Research solution for uploading and distributing raw data

MikeTheCanuck commented 6 years ago

Project teams are obtaining raw data from public organizations and don't have a central means of storing and distributing these files to project members.

DevOps team has been asked to create a solution that provides a central storage and distribution location for all the five current project teams.

Assume that:

not all data is considered "public" - some of the raw data should be considered confidentially shared with HackOregon
project teams will have more than one file at a time, and will obtain multiple lots of data over time
project team members will download these files more than once each over time
project teams will create intermediate derivatives of this data that they'd also like to share with their team members
a very limited number of individuals should have write access to the location
all members of each team should have read access to their project's data
there will be frequent, ad-hoc and unpredictable access required to this data by project teams during the first month or two
activity in the central storage location should decrease during the project season

znmeb commented 6 years ago

Another assumption - there will be mixed human and automated access required. For example, the raw data Transportation Systems has is in Google Drive, but when we stand up a PostGIS container it will need to download a database dump file without a person having to do anything.

MikeTheCanuck commented 6 years ago

@znmeb tell us more about this - this sounds like a unique scenario for the transportation-systems team. Perhaps this is something we'll have to tackle once we get the basic scenario here addressed.

znmeb commented 6 years ago

It may be unique now but I expect everything will be integrated once we know more about the data. We now have raw data samples for all the inputs we're expecting, and I think there are at most two quarterly updates coming.

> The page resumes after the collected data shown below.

Computed values

Crystal, Symmetry, Functional, Remark, Enthalpy of mixing ΔH_mix from the Fmm2 end members WGeSi and MoGeSi [meV/atom]
MoW2Ge3Si3, Amm2, N12, doubtful: it includes the strain energy of another functional's geometry, -2.014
DFT results

| crystal | space group | functional | result | lab value |
|---|---|---|---|---|
| LaCuO2 | P6_3/mmc | HSE06 hybrid DFT | volume 18 Å³/atom | LaCuO2 (R-3m): volume 18.10 Å³/atom (diffraction) |
| ordered CsBa0.25Sr0.75Bi | I-42m | PET-OMat-S (machine-learned potential) | lowest optical phonon at the zone centre (negative if imaginary) 24.33 cm⁻¹ | - |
Simulation summary

r²SCANh run on KMgP [P213] finished: formation energy per atom = -0.65 eV per atom
rev-vdW-DF2 run on tetragonal Ra3Au2O4Br2 [I4/mmm] finished: formation energy per atom = -1.69 eV per atom
r²SCAN run on orthorhombic CoBeB [Ima2] finished: formation energy per atom = -0.24 eV per atom
r²SCAN run on TiNiSi-type NbOsSi finished: formation energy per atom = -0.63 eV per atom
r²SCAN run on cubic NiZn3 [Fm-3m] finished: formation energy per atom = -0.13 eV per atom
r²SCAN+rVV10 run on orthorhombic Bi2GeO5 [Cmc21] finished: formation energy per atom = -1.59 eV per atom
r²SCAN run on AcCmTl2Po4 [I-4m2] finished: formation energy per atom = -0.99 eV per atom
r²SCAN+rVV10 run on monoclinic Cu2Al4Te7 [C2] finished: formation energy per atom = -0.45 eV per atom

Calculated properties

[r²SCAN] BaMg2O3 [Immm]: atomic volume = 13.2 Å3/atom
[HSE06] orthorhombic Zn₂Si [Immm]: atomic volume = 15.6 Å3/atom
[EAM (force field)] tetragonal TaCu₃ [P4/mmm] (remark: doubtful: it relaxed to a cell whose proportions differ from the given one's by over 8%): atomic volume = 13.1 Å3/atom
[PET-MAD-S 1.6 (machine-learned potential)] orthorhombic LaScO₃ [Pnma], -1.2% [010] uniaxial strain: atomic volume = 13.2 Å3/atom [expt.: unstrained LaScO3 (Pnma): volume = 13.31 Å³/atom (diffraction)]
[r²SCAN] Sr2Al2Si2PN5 [P1]: atomic volume = 13.8 Å3/atom
[HISS] rhombohedral MnPtF₆ [R-3]: atomic volume = 14.3 Å3/atom [expt.: volume = 13.30 Å³/atom (diffraction)]
[GGA-PBEsol] rhombohedral ordered CdIn₁.₅Al₀.₅O₄ [R-3m]: atomic volume = 13.0 Å3/atom
[optB88-vdW] tetragonal Hf₃C₂N [I4/mmm]: atomic volume = 12.3 Å3/atom
[r²SCAN] tetragonal BeCdO₂ [I-42d], under 6 GPa pressure: atomic volume = 10.0 Å3/atom
[PET-OMat-S (machine-learned potential)] monoclinic ordered Cs₃AuI₀.₅Br₁.₅ [C2]: atomic volume = 52.6 Å3/atom
[MACE-MPA-0 (machine-learned potential)] cubic NdNi₄Ag [F-43m]: atomic volume = 14.9 Å3/atom
[r²SCAN] tetragonal Mg₂SiTe₄ [I-42m]: atomic volume = 34.7 Å3/atom
[r2SCAN+D3(BJ)-ATM] Fr2AgBiBr5Cl [I4mm]: atomic volume = 35.4 Å3/atom
[HISS] hexagonal HfPtAl [P6₃/mmc]: atomic volume = 17.2 Å3/atom
[GGA-PBEsol] cubic perovskite BaTiO₃: atomic volume = 12.5 Å3/atom [expt.: volume = 12.86 Å³/atom (diffraction)]
[r²SCAN] Sr3CuAg2As3 [R32], -2% biaxial strain in the (10-10) plane: atomic volume = 23.7 Å3/atom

lithium orthoniobate [P-1, no. 2] / HSE06 hybrid DFT / calculated band gap Eg: 5.88 eV
TcNiSi₂ [P4/mmm, no. 123] / r2SCAN meta-GGA / ρ: 7.39 g/cm^3 / energy above the lowest-energy combination of other phases: 162 meV per atom / E_coh per atom: 5.45 eV atom⁻¹ / total DOS at the Fermi energy: 0.38 per eV per atom
BeMnF₆ [Cc, no. 9] / r2SCAN meta-GGA (remark: the crystal is unstable) / decomposition energy per F₂ released: 2.86 eV per molecule
BiAuO₂ [C2/m, no. 12] / r2SCAN meta-GGA / ρ: 10.58 g/cm^3 / energy above the lowest-energy combination of other phases: 98 meV per atom / E_coh per atom: 3.62 eV atom⁻¹
Cu₂VO₃ [C2/m, no. 12] / r2SCAN+U / maximum local magnetic moment: 1.20 μB / net magnetization: 0.17 T / abs(P(EF)): 100 % / energetic preference for ferromagnetism over the lowest-lying alternative ordering: -44 meV per magnetic atom
manganese molybdate [I4₁md, no. 109] / r2SCAN meta-GGA / ρ: 5.55 g/cm^3 / energy above the lowest-energy combination of other phases: 94 meV per atom / E_coh per atom: 5.44 eV atom⁻¹ / total DOS at the Fermi energy: 0.22 per eV per atom; vs expt.: MnMoO4 (α, C2/m): density 4.05 g/cm³ (297 K, pycnometry)
LaSc₂N₃ [Imm2, no. 44] / r2SCAN meta-GGA / ρ: 5.49 g/cm^3 / energy above the lowest-energy combination of other phases: 102 meV per atom / E_coh per atom: 6.25 eV atom⁻¹
Fe₃GaAl₂ [C2/m, no. 12], double counting: fixed, bands: r2scan, kelvin: 600 / r2SCAN+DMFT at 600 K with a fixed double counting, paramagnetic / DMFT spectral gap in the paramagnetic state: 0.0 eV / largest screened local moment along one axis from paramagnetic DMFT: 1.50 μB / max. local √⟨m_z²⟩ (DMFT): 2.14 μB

DFT results

Within LAK on r2SCAN geometries, an O atom (of a hydroxyl; neighbours In at 2.12 Å (which has 6 O), In at 2.13 Å (6 O); H at 0.963 Å; 0.96 Å from the defect) at interstitial H (charge +1; as a hydroxyl; nearest metals In at 2.6 Å, In at 2.7 Å, Ga at 3.0 Å, Ga at 3.0 Å and Zn at 3.4 Å) in InGaZnO4 in the amorphous state (remark: such values missed their lab check; a learned potential made the glass; the sign means little, as η is near 1) is found to have a ¹⁷O quadrupolar coupling constant C_Q of -7.76 MHz and an EFG asymmetry parameter η of 0.76.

Our plan is that everything will be in PostgreSQL / PostGIS databases when it's deployed, and the most convenient way to manage those is with database dumps and restore processes.

The current workflow for API development is:

Someone gives us a dataset in some format
A team member (often myself) imports it into PostgreSQL / PostGIS, creates a database dump and uploads the dump to Google Drive.
An API developer stands up a Docker compose local environment with a Geodjango container and a PostGIS container and restores the database dump into PostGIS.

MikeTheCanuck commented 6 years ago

OK, thanks for the additional details @znmeb.

Process for getting data into databases is being discussed #3.

iant01 commented 6 years ago

Will try to have a sample demo or upload examples of access rules and lifecycle rules using tag values. Here is a word doc to review and discuse at Thursdays meeting.

Archive Proposals-1.docx

znmeb commented 6 years ago

I have a largish (10 - 20 GB) test case you can use ;-) It needs to be available to developers / data scientists now and for deployment possibly in the future, although I think the deployed dataset will be smaller.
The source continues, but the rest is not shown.